Community, Diversity, Sustainability and other Overused Words

SMC Malibu Satellite Campus Begins Construction: Four years to Build 27,500 Square Feet

Needless to say of any project undertaken by either Malibu or Santa Monica, the projected campus will be all kinds of sustainable

A project begun in the early 2000s to construct a satellite campus for Santa Monica College in Malibu finally won all the necessary approvals for construction, roughly 18 years later. The 27,5000-square-foot project will include six classrooms and a Los Angeles County Sheriff substation. Located in the Malibu Civic Center near the Malibu Farmers Market and Pepperdine University, it has not yet been decided what classes will be offered in the new building, which is scheduled to open in 2022.

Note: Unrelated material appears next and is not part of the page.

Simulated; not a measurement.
{"property": "how strain changes a point defect's energies", "host": "fcc Ag", "formula": "Ag", "defect": "In on a site of Ag", "symbol": "In_Ag", "method": "Plane-wave PAW DFT, in a supercell of 108 sites with 6×6×6 k-points, Methfessel–Paxton smearing of 0.2 eV and the defect's own symmetry, at 0 K and without vibrations, dispersion or spin–orbit coupling. It started on that site and was rattled and relaxed, and no other site was searched. PBEsol relaxed the atoms to 0.005 eV/Å without strain, and to 0.01 at each strain of the series. r²SCAN and RPBE each moved the atoms again, without strain. Each method has its own lattice and elastic constants, and its cutoff's middle is 390 eV in PBEsol, 450 eV in r²SCAN and 390 eV in RPBE. Each relaxed cell was searched for lower electronic states of that symmetry. A strained one starts from the unstrained structure and magnetic order, so another form may come lower under strain. Dipoles come from the stress less the perfect supercell's, averaged over the defect's own symmetry.", "known_error": "On about 4×4×4 k-points the main method (PBEsol, or RPBE in Fe, Co and Ni) missed 63 measured volumes of solutes and vacancies in elemental metals by just over 25% of their mean size on average, with every clear sign right, which narrowly fails a mark that was set beforehand. It was worst in iron and for both vacancies that were checked, whose contractions came out about twice the measured ones. No compound was checked. The series' departures from straight lines depend on the k-mesh, and are unsure.", "definitions": "Strain and stress are positive in tension. The conventional cell's a lies along x and its b in the plane of x and y, and tensors are listed as xx, yy, zz, yz, xz and xy. The elastic dipole is minus the formation energy's slope in the strain, with the atoms' chemical potentials fixed. The relaxation volume is that energy's slope in the pressure, where 1 Å³ is 6.24 meV/GPa. It's the crystal's change of volume at a fixed number of sites. Under biaxial strain the crystal is a film on the named plane with a free face, and under uniaxial stress a bar along the named direction with free sides, both by linear elasticity.", "notes": [], "host_crystal": {"space_group": "Fm-3m", "a_b_c_Å": {"PBEsol": [4.054, 4.054, 4.054], "r²SCAN": [4.105, 4.105, 4.105], "RPBE": [4.211, 4.211, 4.211]}, "volume_per_atom_Å3": {"PBEsol": 16.65, "r²SCAN": 17.29, "RPBE": 18.67}, "bulk_modulus_GPa": {"PBEsol": 119, "r²SCAN": 103, "RPBE": 74}, "elastic_constants_in_PBEsol_GPa": {"C11": 144, "C12": 106, "C44": 53}}, "structure_in_PBEsol": {"point_group_within_0.04_Å": "m-3m", "in_words": "One In has 12 Ag at 2.89 Å, and lies on a site of Ag, which in the perfect crystal has 12 neighbours at a mean 2.87 Å.", "nearest_atoms_Å": ["In 0.00 0.00 0.00", "Ag 0.00 -2.04 2.04", "Ag -2.04 2.04 0.00", "Ag -2.04 0.00 2.04", "Ag 0.00 2.04 2.04", "Ag 2.04 -2.04 0.00", "Ag -2.04 0.00 -2.04", "Ag 0.00 2.04 -2.04", "Ag 2.04 2.04 0.00", "Ag 2.04 0.00 -2.04", "Ag -2.04 -2.04 0.00", "Ag 2.04 0.00 2.04", "Ag 0.00 -2.04 -2.04"]}, "Bader_charges_and_volumes_in_PBEsol": "In +0.52 e and 16.8 Å³", "elastic_dipole_eV": {"PBEsol": [3.3, 3.3, 3.3, 0.0, 0.0, 0.0], "r²SCAN": [2.6, 2.6, 2.6, 0.0, 0.0, 0.0], "RPBE": [2.0, 2.0, 2.0, 0.0, 0.0, 0.0]}, "relaxation_volume_Å3": {"PBEsol": 4.5, "r²SCAN": 4.1, "RPBE": 4.3}, "slopes_of_the_formation_energy": {"meV_per_%_of_biaxial_strain": {"(1 1 1)": {"PBEsol": -38, "r²SCAN": -29, "RPBE": -23}}, "meV_per_%_of_strain_under_uniaxial_stress": {"[1 0 0]": {"PBEsol": -5, "r²SCAN": -4, "RPBE": -3}}}, "agreement_of_the_methods": "Each of the defect's volumes and slopes has 3 methods. Of the 2 that aren't close to zero, they agree on every sign, and their range is a median 23% of the largest size.", "series_in_PBEsol": {"hydrostatic_pressure": {"volume_change_%": [-1.5, 0.0, 1.5], "pressure_GPa": [1.87, 0.0, -1.7], "defect": {"change_in_formation_energy_meV": [52, 0, -49], "mean_distance_from_In_to_its_12_nearest_Ag_Å": [2.877, 2.892, 2.906]}}, "biaxial_strain_on_(1 1 1)": {"strain_%": [-2.0, -1.0, 0.0, 1.0, 2.0], "stress_GPa": [-4.72, -2.18, 0.0, 1.84, 3.35], "volume_change_per_unit_strain": 1.12, "defect": {"change_in_formation_energy_meV": [72, 38, 0, -35, -70], "mean_distance_from_In_to_its_12_nearest_Ag_Å": [2.87, 2.881, 2.892, 2.903, 2.915]}}, "uniaxial_stress_along_[1 0 0]": {"strain_%": [-1.0, 0.0, 1.0], "stress_GPa": [-0.51, 0.0, 0.56], "volume_change_per_unit_strain": 0.15, "defect": {"change_in_formation_energy_meV": [5, 0, -6], "mean_distance_from_In_to_its_12_nearest_Ag_Å": [2.89, 2.892, 2.893]}}}, "run_times": ["PBEsol relaxation, in the DFT code (108 atoms): 48 s on 16 vCPUs (AMD EPYC).", "PBEsol relaxation and search for lower states of the perfect supercell, in the DFT code (108 atoms): 148 s on 16 vCPUs (AMD EPYC).", "PBEsol relaxation and search for lower states, in the DFT code (108 atoms): 433 s on 16 vCPUs (Intel Xeon).", "PBEsol relaxations and searches for lower states under strain of the perfect supercell, in the DFT code, 3 runs (108 atoms): 435 to 2,046 s each on 16 vCPUs (AMD EPYC).", "PBEsol relaxations and searches for lower states under strain, in the DFT code, 3 runs (108 atoms): 425 to 853 s each on 16 vCPUs (AMD EPYC, Intel Xeon).", "PBEsol relaxations and searches for lower states under strain of the perfect supercell, in the DFT code (108 atoms): 1,536 s on 32 vCPUs (Intel Xeon).", "PBEsol relaxations and searches for lower states under strain, in the DFT code (108 atoms): 1,115 s on 32 vCPUs (Intel Xeon).", "r²SCAN relaxation and search for lower states of the perfect supercell, in the DFT code (108 atoms): 431 s on 16 vCPUs (AMD EPYC).", "r²SCAN relaxation and search for lower states, in the DFT code (108 atoms): 327 s on 16 vCPUs (AMD EPYC).", "RPBE relaxation and search for lower states of the perfect supercell, in the DFT code (108 atoms): 187 s on 16 vCPUs (AMD EPYC).", "RPBE relaxation and search for lower states, in the DFT code (108 atoms): 200 s on 16 vCPUs (Intel Xeon)."]}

However, Shari Davis, co-director of the Public Policy Institute at SMC, believes courses will include an Emeritus program and dual enrollment for students attending the Santa Monica-Malibu Unified School District.

SMC has in the past offered limited classes to Malibu residents at the Malibu Senior Center and Webster Elementary School. Once this building is completed, there will be a set location for such classes.

A number of dignitaries showed up for a groundbreaking ceremony on Friday, September 21, including Malibu Mayor Rick Mullen, LA County District 3 Supervisor Sheila Kuehl, and SMC Board of Trustees Chair Barry Snell. Snell is currently running for reelection. Sheila Kuehl has been an elected leader of one sort or another since 1994, including six years in the California State Assembly and eight years in the State Senate.

Needless to say of any project undertaken by either Malibu or Santa Monica, the projected campus will be all kinds of sustainable. Of course, a Leadership in Energy and Environmental Design (LEED) certification will be obtained to show the project meets certain environmental standards. Drought tolerant landscaping and environmentally friendly lighting will be features, along with other attention paid the Malibu's clean water infrastructure and lowering of CO2 emissions. In addition, a waste water filtering facility will be included.

Sheriff Jim McDonnell is pleased to have a substation available again in Malibu, for the first time since the 1990s. Currently, officers make a 22-mile round trip from the next nearest station in Agoura Hills.

He will have to wait four years, however. Four years to construct a 27,500-square-foot building. Considering it took nearly two decades to win approval for construction, however, one supposes he should consider himself lucky.